(WORK TO BE COMPLETED) Check each statement against the text below on a Co-20 wt. % Cr alloy, answering yes if it agrees and no if it does not, and quote the exact words that decide it. 1. The isothermal heat treatment lasted 90 minutes. 2. The heat-treated alloy broke in a highly ductile way. 3. The polarization testing for corrosion resistance was done in synthetic saliva.
== TEXT SECTION ==
Figure 7 is an SEM micrograph of the athermal ε-martensite developed within the columnar dendritic structure in a Co-20 wt. % Cr alloy; in particular, notice the typical striations associated with the athermal ε-martensite transformation [28]. The exhibited microstructure was further investigated by TEM means.
Figure 8a is a TEM micrograph with its corresponding diffraction pattern (Figure 8b) showing a fine distribution of elongated athermal ε-plates within the columnar dendritic structure.

3.2. Mechanical and Corrosion Properties

Figure 9 shows stress-strain plots corresponding to the Co-20 wt. % Cr alloy in both the as-cast and heat-treated conditions. Notice from this figure that the alloy in the as-cast condition exhibits yield and ultimate tensile strengths of 230 MPa and 361 MPa, respectively, but an elongation of only 2.55%. Yet, after isothermal alloy heat treating at 1003.15 K for 60 min the mechanical properties exhibit a dramatic improvement in alloy strength of over 40% (i.e., 346 MPa yield strength and a UTS of 597 MPa).
An examination of the fracture surfaces (see Figure 10a) indicates that the as-cast alloy fractured in a somewhat brittle fashion along columnar interdendritic interfaces. Also, the fracture path shows ε-Co phase striations delineating the columnar dendrites. In contrast, the heat-treated alloy exhibited a highly ductile fracture mode which was accompanied by significant plastic deformation (up to 26% elongation) and dimple development (Figure 10b).
Finally, preliminary testing on the corrosion resistance of the Co-20 wt. % Cr alloy by potentiodynamic polarization in synthetic saliva was used for determinations of corrosion rates. Figure 11 and Table 3 show the corrosion potential, current density, and corrosion rate values found for the Co-20 wt. % Cr alloy in both, the as-cast, and after heat treating conditions. Notice that corrosion rates of 8 × 10−4 and 3.56 × 10−3 mm/year were found for the as-cast and treated alloys, respectively.
===
== GIVEN INFORMATION ==
Estimates, from a fitted model

# ML-estimated lattice constant a [Å]; ML-estimated Young's modulus [GPa]; ML-estimated Debye temperature [kelvin]; ML-estimated microhardness [GPa]
PdSmTbBaO5 [P4/mbm, tetragonal] is 6.75 168 373 7.8
TiFeIrSrO6 [R-3c, rhombohedral] is 5.325 174 407 9.5
BGdGeO2 [I4/mmm, tetragonal] is 4.488 131 350 7.7
Pb0.99Ba0.01O2 [P3_121, trigonal] is 5.192 107 284 4.25
LiPSe3 [P42/mnm] is 7.29 25.4 184 1.39
Ta0.28Nb0.72Se2 [P6_3/mmc, hexagonal] is 3.445 68 217 3.21
Eu5Se3O13 [P6_3/m, hexagonal] is 7.32 101 322 5.3
DyKCO5 [P6_3/mmc, hexagonal] is 5.597 77 359 3.38
CaKCS3F [P-6m2, hexagonal] is 6.35 35.9 281 1.57
Ba1.55Ca0.2La1.2Dy0.05Cu3O7.1 [P4/mmm, tetragonal] is 3.838 160 398 5.9
EuGe2Ir2 [I4/mmm, tetragonal] is 4.153 145 231 6.3
MnPFeO [P4/nmm] is 3.697 186 461 7.1
YGa1.64Al0.36 [P6/mmm, hexagonal] is 4.361 137 349 3.90
Mn2Co0.9Ni0.1Ge [F-43m] is 5.928 224 415 7.6
Ni2.72Cr0.28Sn [P6_3/mmc, hexagonal] is 5.602 161 314 3.83
SnNd3B [Pm-3m, cubic] is 4.984 96 244 3.61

ML estimates for known or invented materials (not simulated directly)

Compound, Space group, Functional, Shear modulus [GPa]
SnMnNiSe3, "P21/m, No. 11", ML-r²SCAN+rVV10, 18.0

Task: estimate the ML-r2SCAN result for the Vac_O^{0} defect in Pa4O7 [#2] (O-rich conditions).
Answer: net moment change 0.06 Bohr magnetons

Within ML-r²SCAN+rVV10 with HSE06 band edges, a nitrogen dopant on a sulfur site in HfS2 (P-3m1) (remark: further charges may be stable) is found to have an acceptor ionization energy (-1/0) of 0.01 eV.
Within ML-HSE06, a lead dopant on a bismuth site in Bi2Se3 (R-3m) (remark: further charges may be stable) is found to have an acceptor ionization energy (-1/0) of 0.00 eV.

Neural-network predictions for possibly hypothetical materials

We ran ML-r2SCAN+rVV10 with HSE06 band edges on zinc tungstate (010) (wolframite type) with a tungsten(110) overlayer and found that its φBn is 0.36 eV. We ran ML-r2SCAN+rVV10 with HSE06 band edges on tungsten trioxide (001) (monoclinic tungsten trioxide type) with a palladium(111) overlayer and found that its φBn is 0.35 eV. We ran ML-r2SCAN+rVV10 with HSE06 band edges on Pb(111) on SrF2(110) (fluorite structure) and found that its φBn is 3.95 eV. We ran ML-r2SCAN+rVV10 with HSE06 band edges on beryllium oxide (11−20) (wurtzite type) with a platinum(001) overlayer and found that its φBn is 5.88 eV. We ran ML-r2SCAN+rVV10 with HSE06 band edges on hafnium oxide (001) (tetragonal zirconia structure) with a zinc(0001) overlayer and found that its φBn is 1.29 eV. When Sr-ended strontium hafnate (010) (orthorhombic perovskite type) with an iridium(111) overlayer is calculated with ML-r2SCAN+rVV10 with HSE06 band edges, the φBn is 2.98 eV. When TiO2-ended barium titanate (001) (cubic perovskite type) with a vanadium(110) overlayer is calculated with ML-r2SCAN+rVV10 with HSE06 band edges, the φBn is -0.13 eV. When Pd(111) on Li2SiO3(100) (lithium metasilicate structure) is calculated with ML-r2SCAN+rVV10 with HSE06 band edges, the φBn is 4.01 eV. When magnesium tungstate (010) (wolframite type) with an indium(101) overlayer is calculated with ML-r2SCAN+rVV10 with HSE06 band edges, the φBn is 0.68 eV. When Fe(110) on SrO(110) (rock salt structure) is calculated with ML-r2SCAN+rVV10 with HSE06 band edges, the φBn is 1.22 eV. When Ti-ended calcium titanate (010) (orthorhombic perovskite type) with a strontium(111) overlayer is calculated with ML-r2SCAN+rVV10 with HSE06 band edges, the φBn is -0.03 eV. When molybdenum trioxide (100) (molybdite type) with a niobium(110) overlayer is calculated with ML-r2SCAN+rVV10 with HSE06 band edges, the φBn is 0.34 eV. We ran ML-r2SCAN+rVV10 with HSE06 band edges on barium fluoride (110) (fluorite type) with a potassium(110) overlayer and found that its φBn is 1.59 eV. We ran ML-r2SCAN+rVV10 with HSE06 band edges on Pb(001) on WO3(001) (monoclinic tungsten trioxide structure) and found that its φBn is 0.26 eV. When vanadium pentoxide (001) (shcherbinaite type) with a vanadium(110) overlayer is calculated with ML-r2SCAN+rVV10 with HSE06 band edges, the φBn is 0.31 eV. When thorium dioxide (110) (fluorite type) with a calcium(111) overlayer is calculated with ML-r2SCAN+rVV10 with HSE06 band edges, the φBn is 1.47 eV.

Estimates from a network trained on simulations for possibly hypothetical materials (not first-principles results)

According to ML-r²SCAN, Sn4Zn3 (I4/mmm) has a lowest unscreened intraband plasma energy over electric-field directions of 7.64 eV.
At the ML-r²SCAN level, Cl2Ga3Au (Pmm2) shows a lowest unscreened intraband plasma energy over electric-field directions of 1.06 eV.
According to ML-r²SCAN, Te2NbAl (Cmcm) has a lowest unscreened intraband plasma energy over electric-field directions of 1.17 eV.
According to ML-r²SCAN, Zn6Al9Mg2Ca (C2/m) has a lowest unscreened intraband plasma energy over electric-field directions of 4.82 eV.
According to ML-r²SCAN, NiMoP2 (Pnma) has a lowest unscreened intraband plasma energy over electric-field directions of 2.37 eV.
At the ML-r²SCAN level, Fe3Ir2Ca3 (Cmcm) shows a lowest unscreened intraband plasma energy over electric-field directions of 1.60 eV.
According to ML-r2SCAN+rVV10, La8As3Te3S (R-3m) has a lowest unscreened intraband plasma energy over electric-field directions of 1.71 eV.
At the ML-r²SCAN level, Ta2CuCo (Amm2) shows a lowest unscreened intraband plasma energy over electric-field directions of 2.32 eV.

* V12PtAl3 (Pmmm): ML-r²SCAN predicted band gap 0.00 eV
* Co<sub>2</sub>Ni<sub>8</sub>SbPd<sub>4</sub>Pt (P-6m2): ML-r²SCAN predicted band gap 0.00 eV
* Si7GeC8 (P4mm): ML-TASK predicted band gap 2.04 eV
* Zn2CdBi2Sb4 (Pna21), (101) surface, from the bulk band edges: ML-r2SCAN+rVV10 ionization energy 4.40 eV
* Ta<sub>3</sub>Sn/zinc oxide (10-10): ML-r2SCAN with HSE06 band edges (remark: this method failed a lab check) electron barrier -0.14 eV
* As₂BiInOPt (#65), (0 1 0) surface plane: ML-r²SCAN work function 4.30 eV
* CoMgB4 (Pbam): ML-r²SCAN formation energy -0.17 eV/atom
* C<sub>14</sub>H<sub>13</sub>N<sub>3</sub>O<sub>6</sub> (P2<sub>1</sub>): ML-DD-RSH-CAM with spin-orbit coupling predicted band gap 4.75 eV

Machine-learning estimates for possibly hypothetical materials (not calculations)

* cubic Sc₃Mo₂Al₁₈ (Fd3̄m), Al–Sc antisite pair, charge: 0: ML-r2SCAN close anti-site pair energy 1.38 eV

Neural-network predictions for real and hypothetical materials (not calculations):

Calculations on orthorhombic CoLi2Se2 in Ibam, #72 with ML-r2SCAN+rVV10 yield a highest zone-center longitudinal optical phonon frequency of 354 cm-1.
Calculations on Si6Te12Se2S3Br30O4 in P-1 with ML-r²SCAN yield an electronic band gap at the r2SCAN level without SOC of 1.3 eV.
Calculations on tetragonal AlCuEr2 in P4/mmm, #123 with ML-r2SCAN+rVV10 yield a localized surface plasmon resonance quality factor −ε_1/ε_2 at 633 nm of 0.0.
Calculations on monoclinic RhScCa2NaBr11 in P2/m, #10 with ML-r²SCAN yield an electronic band gap at the r2SCAN level without SOC of 1.9 eV.
With ML-r2SCAN+rVV10, we obtain for tetragonal GaCaSr2O in P4/mmm, #123 a cell volume per atom of 25 Å^3/atom.
Calculations on tetragonal CuCs2TeI6 in I4/mmm, #139 with ML-r2SCAN+rVV10 yield a mass density of 5.0 g/cc.
Calculations on orthorhombic PdRuVNb in Pmmm, #47 with ML-r²SCAN yield an interband ε_2 at 3 eV of 24.
With ML-r2SCAN+rVV10, we obtain for rhombohedral TlSbO3 in R-3, #148 a vib. free energy (298 K) of 19 meV per atom.
With ML-r²SCAN, we obtain for CaCoN2 in Cc an absorptive part ε_2 of the complex permittivity for 633 nm light of 13.
Calculations on monoclinic CuCsBr3 in P2/m, #10 with ML-r2SCAN+rVV10 and r2SCAN yield an ω_LO,max of 245 cm-1.
With ML-r2SCAN+rVV10, we obtain for Tl2Hf2SnSe6 in C2/m a conduction-band density-of-states effective mass of 2.0 m0.
With ML-r²SCAN, we obtain for monoclinic Zn2Co3Si3Ni6SnSe16 in C2, #5 a c_V(298 K) of 0.34 J/(g K).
===
(RESULT)
1. No: "isothermal alloy heat treating at 1003.15 K for 60 min"
2. Yes: "the heat-treated alloy exhibited a highly ductile fracture mode"
3. Yes: "by potentiodynamic polarization in synthetic saliva"